The D.C. budget is currently tied to the federal budget process and the District needs approval from Congress to enact its budget for local revenue.

But while D.C. leaders have long advocated for such autonomy, there was one important politico who wasn’t all for the bill: Mayor Vincent Gray. (And D.C. Del. Eleanor Holmes Norton opposes the bill as well.)

Earlier in the day, Gray sent an eight-page letter to council members repeating his concerns about the legality of such a referendum.

As you know, I fully and passionately support the goal of securing budget autonomy for the District of Columbia as soon as possible. I know that the Council generally shares this view, and I applaud the Councilmembers for focusing on this critical issue. Indeed, I have been diligently working with the federal leaders to achieve this goal through congressional legislation.

At the same time, I take very seriously my obligation to help ensure that the District Government complies with the governing law. After close study by the OAG and senior lawyers in my administration, I am doubtful that Congress has delegated the power to the District to convert unilaterally the role played by Congress and the President in the District’s budget from active participation to passive review. I am concerned about whether the bill if enacted would violate a number of provisions in the HRA and in Title 31 of the U.S. Code, which governs the process and rules for the budget enacted by Congress and carries civil and criminal penalties for violation.

Because D.C. leaders have been unable to get Congress to make any real progress on passing a bill to grant budget autonomy, the idea behind the bill is that a charter amendment would circumvent Congress and leave the matter to voters. If Congress objects, then it would have to pass legislation signed off by the president that would squash it. But people like U.S. Rep. Tom Davis of Virginia—who supports the budget autonomy bill—say such action is unlikely.

In October, two lawyers formerly involved in D.C. government wrote an op-ed in the Washington Post—which Gray cited in his letter—explaining why they thought such a proposal was illegal.

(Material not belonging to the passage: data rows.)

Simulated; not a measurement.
{"formula": "Nb2RuSi2", "space_group": "P4/mbm", "property": "plasma frequency and Fermi velocity", "method": {"name": "r²SCAN", "program": "The DFT code and BoltzTraP2 26.3.1", "known_error": "In our tests on 28 metals, its plasma frequencies missed the measured ones by 13% in the median and were mostly too high, most of all in the magnets Fe and FeSn, at 1.7 and 2.6 times the measured."}, "notes": ["BoltzTraP2 interpolated the bands from 336 irreducible k-points. The sums over the Fermi surface are at 300 K, without spin–orbit coupling. The plasma frequency is Drude's, unscreened. All electrons are taken to have one mean free path λ, which isn't calculated. Correlations that make electrons heavier are left out."], "caution": "Some of these results are doubtful; see the notes after them.", "values": {"plasma_frequency_eV": 1.2, "rms_fermi_velocity_1e5_m_per_s": 2.35, "resistivity_times_mean_free_path_1e-16_ohm_m2": 86.6, "lowest_plasma_frequency_eV": 1.15, "highest_plasma_frequency_eV": 1.22, "resistivity_times_mean_free_path_along_best_axis_1e-16_ohm_m2": 86.4, "resistivity_times_mean_free_path_along_worst_axis_1e-16_ohm_m2": 86.8}, "structure": {"cell": {"a": 6.09, "c": 4.079}, "sites": [["Nb", "4g", 0.1598, 0.6598, 0], ["Ru", "2b", 0, 0, 0.5], ["Si", "4h", 0.3611, 0.8611, 0.5]], "relaxed_in": "r²SCAN", "starting_structure": "a calculated one from the Alexandria database"}, "ground_state": {"method": "r²SCAN", "program": "dft", "energy_above_hull_meV_per_atom": 56, "magnetic_order": "none"}, "notes_on_the_results": {"notes": ["The plasma frequency is 1.22 eV in the ab plane and 1.15 along c, with a root mean square of 1.20. On their own k-mesh, these sums have 0.15 states per eV and atom at the Fermi level.", "The resistivity times λ is 86.4 × 10⁻¹⁶ Ω m² in the ab plane and 86.8 along c, with a harmonic mean of 86.6.", "In this method it has few carriers, whose number rests on a slight overlap of the bands, so these figures are only rough."]}, "run_times": {"this_property": ["r²SCAN single point with band energies (10 atoms, 300 k-points, bands at 64 k-points): 14 s on 4 vCPUs (AMD EPYC).", "r²SCAN single point with band energies, 4 runs (10 atoms, 300 k-points): from 8 s (bands at 150 k-points) to 10 s (bands at 320 k-points) on 16 vCPUs (AMD EPYC), summing to 35 s.", "BoltzTraP2, band interpolation and Boltzmann transport, 3 runs (10 atoms, 5 bands): from 4 s (64 irreducible k-points) to 6 s (336 irreducible k-points) on 4 vCPUs (Intel Xeon), summing to 14 s.", "Together these used 11 vCPU-minutes."]}}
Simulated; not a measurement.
{"formula": "AgIn2Ga2", "space_group": "P4/mbm", "property": "optical response and colour of a metal", "method": {"name": "r²SCAN", "program": "dft", "known_error": "In our tests on 21 metals, its reflectance near 633 nm missed the measured one by 4 percentage points in the median, but by 19 to 28 in copper, TiN and AuAl₂, and in an earlier test by 38 in VN."}, "notes": ["The spectrum is that of independent particles, without local fields or spin–orbit coupling. The free electrons' damping isn't calculated, but taken as 0.1 eV. The transitions between bands are smeared by 0.1 eV, and their lifetimes, which would smooth peaks and dips, are left out.", "A reflectance is a flat surface's at normal incidence, and the colour is that of its mirror reflection in daylight. They and ε are means over polarisations. The film is free-standing and has that mean ε, and the sunlight is AM1.5G. The sphere is far smaller than the wavelength, and a value for a range is a mean over photon energy.", "r²SCAN puts the filled d bands of Ag too high, so any transitions from them begin too low, in a true metal by some tenths of an eV.", "The lowest plasmon is taken as the first energy at which ε₁ rises through zero with an ε₂ under 2, or under 5 if that zero is sharp. The strongest peak of energy loss can lie far higher. Over 8 eV ε₁ often grazes zero, so the plasmon can be many eV wide, and another zero could have counted. Its energy hasn't been tested against measurement."], "values": {"unscreened_plasma_energy_of_free_electrons_eV": 7.57, "least_unscreened_plasma_energy_over_polarisations_eV": 6.91, "polarisation_of_plasmon_and_onset": "along c", "lowest_plasmon_eV": 11.61, "interband_onset_eV": null, "reflectance_percent": {"450 nm": 84, "550 nm": 84, "633 nm": 84, "650 nm": 84}, "permittivity_at_633_nm": {"ε1": -33, "ε2": 21}, "interband_ε2": {"0.5 eV": 168, "0.75 eV": 98, "1 eV": 83, "1.25 eV": 57, "1.5 eV": 34, "2 eV": 20, "3 eV": 7.1, "5 eV": 2.2}, "plasmonic_quality_−ε1/ε2_at_633_nm": 1.5, "colour_CIELAB": {"L*": 93, "a*": 0, "b*": 0, "C*": 0}, "sunlight_absorbed_by_an_opaque_piece_percent": 15, "daylight_through_a_10_nm_film_percent": 14, "width_of_hyperbolic_range_eV": 0.0, "absorption_of_a_small_sphere_in_water_um2_per_um3": {"400 to 700 nm": 5.9, "700 to 1350 nm": 1.3}, "mean_interband_ε2_from_800_to_2500_nm": 81}, "structure": {"cell": {"a": 6.947, "c": 4.428}, "sites": [["Ag", "2a", 0, 0, 0], ["In", "4h", 0.1768, 0.6768, 0.5], ["Ga", "4g", 0.3666, 0.8666, 0]], "relaxed_in": "r²SCAN", "starting_structure": "a calculated one from the Alexandria database"}, "ground_state": {"method": "r²SCAN", "program": "dft", "energy_above_hull_meV_per_atom": 123, "magnetic_order": "none"}, "notes_on_the_results": {"notes": ["The free electrons' plasma energy is 7.57 eV (6.9 across c and 8.7 along c). The plasmon is given for light polarised along c, where the crystal conducts best. With the transitions between bands, the lowest plasmon lies at 11.61 eV, where that polarisation's ε₁ rises through zero and ε₂, with the free electrons' part, is 0.40.", "For light polarised along c, the ε₂ of the transitions between bands is already over 1 at 0.3 eV, the lowest energy that is looked at, so no onset is given. A clear window, in which it stays under 1 just above the plasmon, is looked for only where the plasmon lies under 5 eV.", "At 633 nm, depending on the polarisation, it reflects 81% across c and 90% along c, a contrast of 10 points by the unrounded values.", "The absorption of a small sphere of it in water has no strong, clear peak between 0.5 and 5 eV, but rises to 131 μm² per μm³ by 5 eV. The sphere's plasmon needs ε₁ near −3.5 and a small ε₂."]}, "run_times": {"this_property": ["r²SCAN single point with independent-particle optics (10 atoms, 300 k-points, 150-point k-mesh for the optics, 136 bands, k·p interpolation between the k-points): 91 s on 4 vCPUs (Intel Xeon)."]}}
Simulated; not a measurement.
{"formula": "MgZrRhAl", "space_group": "F-43m", "property": "refractive index and optical absorption", "method": {"name": "r²SCAN by independent particles, moved to HSE06's gap, without excitons, local fields, phonons or spin–orbit coupling", "program": "dft", "known_error": "In our tests on 54 crystals with direct gaps over 1.2 eV, it missed the refractive index measured below the gap by 3% on average, while Abbe numbers were about a quarter too high, and absorption near the edge was often only half the measured."}, "notes": ["The onsets share the error of HSE06's gap. In our tests on 13 compounds of Ru, Rh or Os without moments, to which it gave under 2.3 eV, HSE06's gap was always wider than the measured one, by 0.35 eV on average.", "The remaining notes are on the crystal's structure and ground state.", "In an intermetallic compound, boride, carbide or silicide of a transition metal, the gap in r²SCAN can be too wide as well as too narrow."], "caution": "Some of these results are doubtful; see the notes after them.", "structure": {"cell": {"a": 6.43}, "sites": [["Mg", "4a", 0, 0, 0], ["Zr", "4c", 0.25, 0.25, 0.25], ["Rh", "4b", 0.5, 0.5, 0.5], ["Al", "4d", 0.75, 0.75, 0.75]], "relaxed_in": "r²SCAN", "starting_structure": "a calculated one from the Open Quantum Materials Database"}, "values": {"refractive_index_at_long_wavelengths": 4.38, "electronic_permittivity": 19.2, "refractive_index_at_589_nm": 5.87, "abbe_number": null, "onset_of_direct_absorption_at_1_per_μm_eV": 1.62, "onset_above_band_gap_eV": 0.7, "onset_of_direct_absorption_at_10_per_μm_eV": 1.7, "direct_absorption_at_589_nm_per_μm": 36, "efficiency_of_an_ideal_solar_cell_0.5_μm_thick_by_direct_absorption_percent": 14.0}, "ground_state": {"method": "r²SCAN", "program": "dft", "energy_above_hull_meV_per_atom": 53, "magnetic_order": "none"}, "notes_on_the_results": {"notes": ["Every transition is moved up by 0.27 eV, which makes the least direct gap 1.62 eV, as in HSE06. The band gap in HSE06 is 0.92 eV, and without phonons nothing is absorbed between the two.", "The transition across r²SCAN's least direct gap, at X, is allowed: its Kane energy 2|p|²/m is 1.16 eV, as a mean over polarisations. That is summed over the 2 transitions within about 0.03 eV of the lowest.", "Up to 9 eV, the mean ε₂, smoothed by 0.1 eV, has peaks of 38 at 2.8 eV and 21 at 4.7 eV.", "Light of 589 nm lies above the direct gap, so the index there is the real part of a complex one, which we haven't tested and which can change fast with the wavelength. The index doesn't rise from 656 nm to 486, where it is 5.91 and 5.46, so it has no Abbe number.", "Sunlight (AM1.5G) offers 52.0 mA/cm² above the band gap of 0.92 eV, of which a film 500 nm thick on a mirror, with no reflection at its front, absorbs 24.7 by direct transitions. With only the radiative loss of a perfect absorber with that gap, a film's efficiency would be 14.0%. With so indirect a gap a real film also absorbs with a phonon's help, as silicon does, and could be far more efficient."]}, "run_times": {"this_property": ["HSE06 single point with band energies (4 atoms, 6×6×6 k-mesh, bands at 1 k-point): 8 s on 16 vCPUs (AMD EPYC).", "r²SCAN single point with independent-particle optics (4 atoms, 8×8×8 k-mesh, 46 bands, k·p interpolation between the k-points): 18 s on 4 vCPUs (AMD EPYC).", "r²SCAN single point with independent-particle optics (4 atoms, 8×8×8 k-mesh, 1 k-point for the optics, 17 empty bands): 7 s on 4 vCPUs (AMD EPYC).", "Together these used 3.8 vCPU-minutes."]}}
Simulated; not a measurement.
{"formula": "La2MoMnSi2C", "space_group": "Cm", "property": "magnetic moments under pressure", "method": {"name": "r²SCAN, from cells of slightly less and more volume with the shape and atoms relaxed, at 0 K", "program": "dft", "known_error": "In our tests of r²SCAN on three strongly magnetic metals, the net moment's fall with pressure was within 12% of the measured one in two of them, but three times too small in YFe₂, and in 29 crystals whose d ln m/d ln V was 1 or more, another meta-GGA found no magnetic order in half, and typically differed by a factor of two in the rest."}, "notes": ["The remaining notes are on the crystal's structure and ground state.", "r²SCAN can give a metal moments that are too large, or that the real one lacks, and can choose the wrong order."], "values": {"log_moment_slope_with_log_volume": 0.57, "hydrostatic_bulk_modulus_GPa": 65.4}, "structure": {"cell": {"a": 11.331, "b": 4.108, "c": 7.349, "beta": 126.13}, "sites": [["La", "2a", 0, 0, 0], ["La", "2a", 0.1262, 0, 0.5998], ["Mo", "2a", 0.3639, 0, 0.222], ["Mn", "2a", 0.7618, 0, 0.3799], ["Si", "2a", 0.3974, 0, 0.5888], ["Si", "2a", 0.7233, 0, 0.0081], ["C", "2a", 0.5568, 0, 0.2931]], "relaxed_in": "r²SCAN", "starting_structure": "a calculated one from the Open Quantum Materials Database"}, "ground_state": {"method": "r²SCAN", "program": "dft", "energy_above_hull_meV_per_atom": 27, "magnetic_order": "antiferromagnetic"}, "notes_on_the_results": {"notes": ["With 2% less and more volume (steps of 0.02 in ln V), and the shape and atoms relaxed, in the same magnetic order, the pressure changes by +1.26 and −1.36 GPa, which is a bulk modulus of 65.4 GPa. Each 1% of volume changes a by 0.29%, b by 0.18% and c by 0.10%, and the angles too.", "The integral of the spin density's size, which is 0.63 μB per atom, changes by −1.00% when squeezed and by +1.26% when stretched, so d ln m/d ln V is 0.57."]}, "run_times": {"this_property": ["r²SCAN relaxation in a fixed cell, 7 runs (14 atoms, 384 k-points, spin-polarised): from 63 s (3 steps) to 2.1 min (5 steps) on 16 vCPUs (AMD EPYC), summing to 12 min."]}}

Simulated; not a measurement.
{"formula": "Sr2Zn7Ga", "space_group": "P-4m2", "property": "plasma frequency and Fermi velocity", "method": {"name": "r²SCAN", "program": "The DFT code and BoltzTraP2 26.3.1", "known_error": "In our tests on 28 metals, its plasma frequencies missed the measured ones by 13% in the median and were mostly too high, most of all in the magnets Fe and FeSn, at 1.7 and 2.6 times the measured."}, "notes": ["BoltzTraP2 interpolated the bands from 1650 irreducible k-points. The sums over the Fermi surface are at 300 K, without spin–orbit coupling. The plasma frequency is Drude's, unscreened. All electrons are taken to have one mean free path λ, which isn't calculated. Correlations that make electrons heavier are left out."], "values": {"plasma_frequency_eV": 5.59, "rms_fermi_velocity_1e5_m_per_s": 7.3, "resistivity_times_mean_free_path_1e-16_ohm_m2": 12.0, "lowest_plasma_frequency_eV": 4.42, "highest_plasma_frequency_eV": 6.09, "resistivity_times_mean_free_path_along_best_axis_1e-16_ohm_m2": 9.9, "resistivity_times_mean_free_path_along_worst_axis_1e-16_ohm_m2": 20.7}, "structure": {"cell": {"a": 4.324, "c": 10.713}, "sites": [["Sr", "2g", 0, 0.5, 0.2501], ["Zn", "1a", 0, 0, 0], ["Zn", "1b", 0.5, 0.5, 0], ["Zn", "1c", 0.5, 0.5, 0.5], ["Zn", "2g", 0, 0.5, 0.632], ["Zn", "2g", 0, 0.5, 0.8723], ["Ga", "1d", 0, 0, 0.5]], "relaxed_in": "r²SCAN", "starting_structure": "a calculated one from the Alexandria database"}, "ground_state": {"method": "r²SCAN", "program": "dft", "energy_above_hull_meV_per_atom": 33, "magnetic_order": "none"}, "notes_on_the_results": {"notes": ["The plasma frequency is 6.09 eV in the ab plane and 4.42 along c, with a root mean square of 5.59. On their own k-mesh, these sums have 0.45 states per eV and atom at the Fermi level.", "The resistivity times λ is 9.90 × 10⁻¹⁶ Ω m² in the ab plane and 20.7 along c, with a harmonic mean of 12.0."]}, "run_times": {"this_property": ["r²SCAN single point with band energies (10 atoms, 256 k-points, bands at 50 k-points): 34 s on 4 vCPUs (AMD EPYC).", "r²SCAN single point with band energies, 9 runs (10 atoms, 256 k-points): from 11 s (bands at 105 k-points) to 31 s (bands at 825 k-points) on 16 vCPUs (AMD EPYC), summing to 3.7 min.", "BoltzTraP2, band interpolation and Boltzmann transport, 5 runs (10 atoms, 7 bands): from 7 s (50 irreducible k-points) to 26 s (1,650 irreducible k-points) on 4 vCPUs (AMD EPYC), summing to 58 s.", "Together these used 65 vCPU-minutes."]}}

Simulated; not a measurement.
{"formula": "Sr2Ge", "space_group": "Fm-3m", "property": "orbital make-up of the electronic states", "method": {"name": "r²SCAN, with Löwdin's projections of the states", "program": "our DFT code", "known_error": "In our tests on 61 crystals, our DFT code and VASP agreed within 0.05 eV on a centre and 1 point on a share nine times in ten, but another choice of orbitals often changes a share by 10 to 60% of itself, and typically moves a centre by 0.1 eV, or by 0.3 for an early metal's d and 0.7 for a metal's p."}, "notes": ["Our DFT code projects the states on free atoms' orbitals, made orthogonal by Löwdin's method, and our own script averages over energy, so counts and shares are approximate.", "A shell's centre is the mean energy of the middle 80% of its filled states, over all its element's atoms, and its marks are the means around their 10% and 90% points. Its count includes its share of the bonds, so a formally empty shell has one too.", "Energies are from the valence-band top, and states are counted down to −17 eV. A shell may have gaps between its marks, so its centre is a mean and needn't be a level. Weight in a distant band can pull a mark far out, and the centre too.", "The shares of the highest filled and the lowest empty state are means over any states that are degenerate with them. Those within 0.3 eV can differ, since a flatter band nearby can outweigh that state.", "The rest of the states lies in shells that aren't named, such as most elements' outer s, or in no orbital, as between the atoms. Most metals' empty p shells aren't projected on, so their neighbours' counts and shares take in part of that weight.", "The empty d shell of Sr is projected on for the shares, and not for the counts.", "The d shell of Sr is wide enough to take in part of the neighbours' states, so its weight in the filled states can be too high."], "structure": {"cell": {"a": 7.646}, "sites": [["Sr", "8c", 0.25, 0.25, 0.25], ["Ge", "4a", 0, 0, 0]], "relaxed_in": "r²SCAN", "starting_structure": "a calculated one from the Alexandria database"}, "values": {"filled_shells": {"Ge 4s": {"electrons_per_atom": 1.7, "centre_eV": -6.94, "lower_mark_eV": -7.1, "upper_mark_eV": -6.4}, "Ge 4p": {"electrons_per_atom": 4.5, "centre_eV": -0.65, "lower_mark_eV": -1.6, "upper_mark_eV": -0.1}}, "shares_within_0.3_eV_of_the_valence_band_top_percent": {"Ge 4p": 72, "Sr 4d": 23, "the rest": 4}, "shares_within_0.3_eV_of_the_conduction_band_bottom_percent": {"Sr 4d": 80, "Ge 4s": 4, "Ge 4p": 3, "the rest": 13}, "shares_of_the_highest_filled_state_percent": {"Ge 4p": 89, "Sr 4d": 6, "the rest": 5}, "shares_of_the_lowest_empty_state_percent": {"Sr 4d": 69, "Ge 4s": 10, "the rest": 21}}, "ground_state": {"method": "r²SCAN", "program": "our DFT code", "energy_above_hull_meV_per_atom": 7, "magnetic_order": "none"}, "notes_on_the_results": {"notes": ["The remaining notes are on the crystal's structure and ground state.", "The crystal lies 7 meV per atom above another structure of this formula, a measured one (COD 1520914) in space group Pnma.", "At its size, the gap in r²SCAN is typically 20 to 40% too narrow, by our tests, and can be under half the real one."]}, "run_times": {"this_property": ["Our DFT code, r²SCAN single point with density of states, 2 runs (3 atoms, 7×7×7 k-mesh, 13×13×13 k-mesh for the density of states): 8 to 9 s each on 4 vCPUs (AMD EPYC).", "Of these, the runs added for the analysis of the shells (methods run: r²SCAN) used 32 vCPU-seconds.", "Of these, the runs added for the analysis of the band edges (methods run: r²SCAN) used 36 vCPU-seconds.", "A calculation may also rest on runs that weren't added for it."]}}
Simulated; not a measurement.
{"formula": "GaAlP2", "space_group": "I-42d", "property": "effective masses", "method": {"name": "r²SCAN without spin–orbit coupling or phonons, as the bare bands' conductivity masses, averaged over each edge's carriers at 300 K", "program": "The DFT code and BoltzTraP2 26.3.1", "known_error": "In our tests against HSE06 with spin–orbit coupling, r²SCAN's mean masses were 8% off for the electrons of 12 semiconductors and 13% off for the holes of nine, which were mostly too light."}, "notes": ["A carrier's mass is the harmonic mean over directions.", "The distance to the next band is the least at one k-point, among the states within 0.1 eV of the edge.", "The remaining notes are on the crystal's structure and ground state.", "The gap in r²SCAN is typically 20 to 30% too narrow, by our tests."], "structure": {"cell": {"a": 5.465, "c": 10.935}, "sites": [["Ga", "4a", 0, 0, 0], ["Al", "4b", 0, 0, 0.5], ["P", "8d", 0.2496, 0.25, 0.125]], "relaxed_in": "r²SCAN", "starting_structure": "a calculated one from the Alexandria database"}, "values": {"electron_mass_mₑ": 0.38, "electron_masses_by_direction_mₑ": {"in the ab plane": 0.37, "along c": 0.4}, "electron_density_of_states_mass_mₑ": 0.9, "effective_density_of_conduction_states_at_300_K_per_cm3": 2.1e+19, "conduction_bottom_at": "Γ", "distance_to_the_next_conduction_band_eV": 0.0, "hole_mass_mₑ": 0.51, "hole_masses_by_direction_mₑ": {"in the ab plane": 0.51, "along c": 0.51}, "hole_density_of_states_mass_mₑ": 1.7, "effective_density_of_valence_states_at_300_K_per_cm3": 5.4e+19, "valence_top_at": "Γ", "distance_to_the_next_valence_band_eV": 0.0}, "ground_state": {"method": "r²SCAN", "program": "dft", "energy_above_hull_meV_per_atom": 4, "magnetic_order": "none"}, "run_times": {"this_property": ["r²SCAN single point with band energies (8 atoms, 75 k-points, bands at 46 k-points): 8 s on 4 vCPUs (AMD EPYC).", "r²SCAN single point with band energies, 5 runs (8 atoms, 75 k-points): from 7 s to 10 s (both of those: bands at 320 k-points) on 16 vCPUs, summing to 44 s.", "BoltzTraP2, band interpolation and Boltzmann transport (8 atoms, 7 bands, 704 irreducible k-points): 25 s on 4 vCPUs (Intel Xeon).", "Together these used 14 vCPU-minutes."]}}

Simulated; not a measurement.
{"formula": "DyPd2Sn", "space_group": "Fm-3m", "property": "Mössbauer parameters", "of": {"nucleus": "119Sn"}, "method": {"name": "r²SCAN", "program": "our DFT code", "known_error": "In our tests its isomer shifts missed 27 measured ones by 0.12 mm/s on average, and its splittings were typically a quarter off, and too large for tin(II)."}, "notes": ["The parameters are for atoms at rest. Velocities are for the γ ray of 23.87 keV.", "The isomer shift is against CaSnO₃ or SnO₂, from the density at the nucleus by a straight line that is fitted to the measured shifts of 27 sites. How well it ranks similar crystals hasn't been tested. Any hyperfine field from the 4f moments of Dy is left out.", "The values leave out spin–orbit coupling.", "The remaining notes are on the crystal's structure and ground state.", "A real form can lie above another if it is made at high pressure or temperature. DFT can also misrank two forms, as r²SCAN puts rutile above anatase, and hcp Co above bcc.", "Dy is calculated as trivalent, with its 4f electrons held in the core, so their moment and levels are left out. Its PAW file is pslibrary's, regenerated with an added f projector that was set by agreement with VASP.", "The ground state's values with spin–orbit coupling are our DFT code's without it, plus the changes that VASP finds in r²SCAN, since our DFT code can't add it with our PAW files that hold 4f electrons in the core."], "caution": "The crystal's structure or ground state is in some doubt; see the notes after the results.", "values": {"sites": {"Sn": {"isomer_shift_mm_per_s": 1.56, "quadrupole_splitting_mm_per_s": 0}}}, "structure": {"cell": {"a": 6.735}, "sites": [["Dy", "4a", 0, 0, 0], ["Pd", "8c", 0.25, 0.25, 0.25], ["Sn", "4b", 0.5, 0.5, 0.5]], "relaxed_in": "r²SCAN", "starting_structure": "a measured one from the Crystallography Open Database"}, "ground_state": {"method": "r²SCAN", "program": "our DFT code", "energy_above_hull_meV_per_atom": 15, "magnetic_order_without_4f_moments": "none"}, "notes_on_the_results": {"notes": ["By Löwdin's projections, Sn's valence shell holds 1.33 s and 3.01 p electrons. These counts move charge from anions to cations, so they compare only between sites with like neighbours, and to about 0.03 electron. In a few test crystals an s electron was worth about +3.6 mm/s of shift, and a p electron −0.4.", "The remaining notes are on the crystal's structure and ground state.", "The crystal lies 15 meV per atom above another structure of this formula, one from OQMD in space group P6_3/mmc."]}, "run_times": {"this_property": ["Our DFT code, r²SCAN single point with electric field gradients, 2 runs (4 atoms): 14 s (17×17×17 k-mesh) and 29 s (24×24×24 k-mesh) on 4 vCPUs (AMD EPYC).", "Our DFT code, r²SCAN single point (4 atoms, 14×14×14 k-mesh): 10 s on 4 vCPUs (AMD EPYC).", "Together these used 3.5 vCPU-minutes."]}}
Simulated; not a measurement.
{"formula": "C5HN7", "space_group": "P2_1/c", "property": "refractive index and optical absorption", "method": {"name": "r²SCAN+rVV10 by independent particles, moved to HSE06's gap, without excitons, local fields, phonons or spin–orbit coupling", "program": "dft", "known_error": "In our tests on three crystals of molecules or rare-gas atoms the refractive index was 6 to 9% too high, partly because their relaxed cells are denser than the measured ones."}, "notes": ["Local fields, which are strong in a molecule or a molecular ion, would lower the index most along its bonds, and can halve the birefringence.", "The onsets rest on HSE06's gap, which is too narrow in such crystals, and leave out excitons, which lower a real edge and so take back much of that error, or reverse it. In our two tests, that gap lay 0.3 and 0.4 eV above the measured edge of absorption.", "Coordinates of k are in the reciprocal axes of the conventional cell.", "The remaining notes are on the crystal's structure and ground state.", "In a crystal of molecules, the gap in r²SCAN+rVV10 was typically 35 to 45% narrower than by G₀W₀ in our tests."], "structure": {"cell": {"a": 7.218, "b": 12.68, "c": 9.223, "beta": 127.82}, "sites": [["C", "4e", 0.015, 0.244, 0.5029], ["C", "4e", 0.0144, 0.5772, 0.1615], ["C", "4e", 0.0764, 0.6796, 0.1494], ["C", "4e", 0.2026, 0.22, 0.6863], ["C", "4e", 0.263, 0.6704, 0.7269], ["H", "4e", 0.3751, 0.7128, 0.4292], ["N", "4e", 0.04, 0.5082, 0.8356], ["N", "4e", 0.1032, 0.6625, 0.547], ["N", "4e", 0.2538, 0.7372, 0.2952], ["N", "4e", 0.3575, 0.2008, 0.8368], ["N", "4e", 0.4317, 0.5157, 0.7734], ["N", "4e", 0.4331, 0.5982, 0.8455], ["N", "4e", 0.4527, 0.0623, 0.2271]], "relaxed_in": "r²SCAN+rVV10", "starting_structure": "a measured one from the Crystallography Open Database"}, "values": {"refractive_index_at_long_wavelengths": 1.86, "electronic_permittivity": 3.47, "refractive_index_at_589_nm": 1.94, "refractive_index_at_589_nm_by_polarisation": {"at 5° from a": 1.61, "nearly perpendicular to the ab plane": 1.95, "along b": 2.21}, "birefringence_at_long_wavelengths": 0.521, "birefringence_at_589_nm": 0.602, "abbe_number": 14, "onset_of_direct_absorption_at_1_per_μm_eV": 3.7, "onset_above_band_gap_eV": 0.01, "onset_of_direct_absorption_at_10_per_μm_eV": 3.85, "direct_absorption_at_589_nm_per_μm": 0, "efficiency_of_an_ideal_solar_cell_0.5_μm_thick_by_direct_absorption_percent": 0.6}, "ground_state": {"method": "r²SCAN+rVV10", "program": "dft", "energy_above_hull_meV_per_atom": 446, "magnetic_order": "none"}, "notes_on_the_results": {"notes": ["Every transition is moved up by 0.77 eV, which makes the least direct gap 3.70 eV, as in HSE06. That is also its band gap, to within 0.02 eV.", "The transition across r²SCAN+rVV10's least direct gap, at a point near k = (0.41, 0, 0.1), is weak: its Kane energy 2|p|²/m is 0.45 eV, as a mean over polarisations. The first transition at that point whose mean Kane energy is 1 eV or more lies 0.33 eV higher.", "Some polarisation reaches 1 per μm at 3.70 eV, and at 3.93 eV all of them do, a spread of 0.23 eV. The first polarisation lies along b and the last at 18° from a, 90° apart.", "Up to 11 eV, the mean ε₂, smoothed by 0.1 eV, has 5 peaks, of which the lowest in energy and the most prominent are 5.1 at 4.1 eV, 7.5 at 5.0 eV, 3.7 at 5.9 eV and 6.0 at 7.3 eV."]}, "run_times": {"this_property": ["HSE06 single point with band energies (52 atoms, 20 k-points, bands at 8 k-points): 79 s on 32 vCPUs (Intel Xeon).", "r²SCAN+rVV10 single point with independent-particle optics (52 atoms, 36 k-points, 18-point k-mesh for the optics, 259 bands, k·p interpolation between the k-points): 21 s on 16 vCPUs (AMD EPYC).", "r²SCAN+rVV10 single point with independent-particle optics (52 atoms, 36 k-points, 1 k-point for the optics, 79 empty bands): 19 s on 16 vCPUs (AMD EPYC).", "Together these used 53 vCPU-minutes."]}}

Essentially, the District is seeking to replace affirmative congressional review of its local budget (meaning that Congress must act to pass legislation approving the budget) with passive review (meaning the local budget becomes law unless Congress takes action to disapprove it). But Congress understood that overturning D.C. Council legislation under passive review — entailing diverting Congress from pressing national issues, expending scarce legislative time and resources to educate members about D.C. matters, winning majorities in both houses of Congress and obtaining the president’s sign-on — is a cumbersome process. Indeed, Congress has rarely overturned council legislation during the almost four decades of home rule. It is absurd to think that Congress gave the District the power to make its budget acts subject only to passive review, especially when such a change itself would be subject only to passive review.